LPGD: A General Framework for Backpropagation through Embedded Optimization Layers

TL;DR

This work tackles training models that include embedded optimization layers, where traditional derivatives can be degenerate. It proposes LPGD, a gradient-descent method on a smoothed Lagrangian-Moreau envelope that uses finite-difference perturbations computed via the forward solver, enabling informative gradient updates even when the solution mapping is non-differentiable. The framework unifies several prior approaches, provides theoretical guarantees about smoothness and convergence, and demonstrates faster convergence than standard gradient descent in Sudoku and Markowitz portfolio experiments. Its practical advantage lies in integrating with standard autodiff toolchains using a black-box solver, while offering a spectrum of behavior through the temperature parameter and optional smoothing. The results suggest LPGD as a versatile and effective alternative for learning with embedded optimization layers in convex and saddle-point problems.

Abstract

Embedding parameterized optimization problems as layers into machine learning architectures serves as a powerful inductive bias. Training such architectures with stochastic gradient descent requires care, as degenerate derivatives of the embedded optimization problem often render the gradients uninformative. We propose Lagrangian Proximal Gradient Descent (LPGD) a flexible framework for training architectures with embedded optimization layers that seamlessly integrates into automatic differentiation libraries.
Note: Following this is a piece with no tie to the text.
Within r2SCAN, NiCuAl2Si2 in P-4m2 is found to have a volumetric mass density of 4.56 g/cm³, a decomposition energy (negative if stable) of 0 meV per atom, an E_coh per atom of 4.52 eV per atom and an electronic DOS g(EF) of 0.18 per eV per atom. Within r2SCAN+rVV10, aluminium arsenite in R-3 is found to have a volumetric mass density of 4.04 g/cm³, a decomposition energy (negative if stable) of 0 meV per atom and an E_coh per atom of 5.41 eV per atom. MgHf2S3 in R3m was studied in r2SCAN, where its volumetric mass density equals 7.71 g/cm³, its E_coh per atom equals 5.48 eV per atom and its electronic DOS g(EF) equals 0.038 per eV per atom. Experiment gives ZrNI (Pmmn) a density of 5.31 g/cm³ (FeOCl type, X-ray density, X-ray powder diffraction). FeOCl-type zirconium nitride iodide was studied in r2SCAN+D4, where its volumetric mass density equals 5.22 g/cm³ and its decomposition energy (negative if stable) equals -131 meV per atom. When PdBr2 (P21/c) is measured, the cohesive energy is 2.47 eV per atom (heats of formation). When PdBr2 (monoclinic, P21/c) is measured, the density is 5.173 g/cm³ (289 K). palladous bromide in C2/c was studied in r2SCAN+rVV10, where its volumetric mass density equals 5.50 g/cm³, its decomposition energy (negative if stable) equals 21 meV per atom and its E_coh per atom equals 2.85 eV per atom. Experimentally, AlN (phase not stated) has a density of 3.26 g/cm³ (298 K, hexagonal). Experimentally, AlN (wurtzite, P63mc) has a cohesive energy of 5.8 eV per atom. B1 aluminium nitride was studied in r2SCAN, where its volumetric mass density equals 4.14 g/cm³, its decomposition energy (negative if stable) equals 168 meV per atom and its E_coh per atom equals 5.65 eV per atom. Within r2SCAN+rVV10, sulfur(IV) chloride in P-1 is found to have a volumetric mass density of 2.35 g/cm³, a decomposition energy (negative if stable) of 59 meV per atom and an E_coh per atom of 1.95 eV per atom. K2AgIn3Se6 in C2/c was studied in r2SCAN+rVV10, where its volumetric mass density equals 4.65 g/cm³, its decomposition energy (negative if stable) equals -2 meV per atom and its E_coh per atom equals 3.34 eV per atom. Within r2SCAN+rVV10, barium imide in Pnma is found to have a volumetric mass density of 4.95 g/cm³, a decomposition energy (negative if stable) of -78 meV per atom and an E_coh per atom of 3.90 eV per atom. Within r2SCAN, BaBr2Cl4 in C2/m is found to have a volumetric mass density of 3.03 g/cm³, a decomposition energy (negative if stable) of 52 meV per atom and an E_coh per atom of 2.67 eV per atom. Within PBEsol, Zr3Sn in Pm-3m is found to have a volumetric mass density of 7.58 g/cm³ and an electronic DOS g(EF) of 1.22 per eV per atom. Within r2SCAN, Na3VSeS3 in Cc is found to have a volumetric mass density of 2.70 g/cm³, a decomposition energy (negative if stable) of 18 meV per atom and an E_coh per atom of 3.60 eV per atom. CaSc2S4 in Cmcm was studied in r2SCAN+rVV10, where its volumetric mass density equals 2.98 g/cm³, its decomposition energy (negative if stable) equals 10 meV per atom and its E_coh per atom equals 5.57 eV per atom. LiB6C in Amm2 was studied in r2SCAN, where its volumetric mass density equals 2.34 g/cm³, its decomposition energy (negative if stable) equals -35 meV per atom and its E_coh per atom equals 6.07 eV per atom. Experiment gives Li3P (P63/mmc) a density of 1.43 g/cm³ (Na3As type, 298 K). hexagonal trilithium phosphide in P6_3/mmc was studied in r2SCAN, where its volumetric mass density equals 1.47 g/cm³, its decomposition energy (negative if stable) equals -114 meV per atom and its E_coh per atom equals 2.83 eV per atom. Within PBE, ZrCuSn in F-43m is found to have a volumetric mass density of 7.48 g/cm³, a decomposition energy (negative if stable) of 93 meV per atom, an E_coh per atom of 4.60 eV per atom and an electronic DOS g(EF) of 0.56 per eV per atom. Within PBE, VPtAl in F-43m is found to have a volumetric mass density of 8.88 g/cm³, a decomposition energy (negative if stable) of 194 meV per atom, an E_coh per atom of 5.33 eV per atom and an electronic DOS g(EF) of 0.02 per eV per atom. Within r2SCAN, YAu2 in I4/mmm is found to have a volumetric mass density of 12.81 g/cm³, a decomposition energy (negative if stable) of -68 meV per atom, an E_coh per atom of 4.57 eV per atom and an electronic DOS g(EF) of 0.35 per eV per atom. formonitrile in Imm2 was studied in r2SCAN+D4, where its volumetric mass density equals 1.15 g/cm³ and its decomposition energy (negative if stable) equals 505 meV per atom. CsCuZrTe3 in Cmcm was studied in r2SCAN+rVV10, where its volumetric mass density equals 5.82 g/cm³, its E_coh per atom equals 4.04 eV per atom and its electronic DOS g(EF) equals 0.055 per eV per atom. Hg4TaCl6 in Ama2 was studied in r2SCAN+rVV10, where its volumetric mass density equals 6.86 g/cm³, its decomposition energy (negative if stable) equals -17 meV per atom, its E_coh per atom equals 2.80 eV per atom and its electronic DOS g(EF) equals 0.07 per eV per atom. Within r2SCAN, RuCuBe2 in P4/mmm is found to have a volumetric mass density of 7.52 g/cm³, an E_coh per atom of 4.75 eV per atom and an electronic DOS g(EF) of 0.291 per eV per atom. Within r2SCAN+rVV10, potassium dichloroargentate(I) in Pmn2_1 is found to have a volumetric mass density of 3.62 g/cm³ and an E_coh per atom of 3.13 eV per atom. Hf3CBi in Cmcm was studied in r2SCAN, where its volumetric mass density equals 13.36 g/cm³, its decomposition energy (negative if stable) equals 0 meV per atom, its E_coh per atom equals 6.38 eV per atom and its electronic DOS g(EF) equals 0.41 per eV per atom.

LPGD efficiently computes meaningful replacements of the degenerate optimization layer derivatives by re-running the forward solver oracle on a perturbed input. LPGD captures various previously proposed methods as special cases, while fostering deep links to traditional optimization methods. We theoretically analyze our method and demonstrate on historical and synthetic data that LPGD converges faster than gradient descent even in a differentiable setup.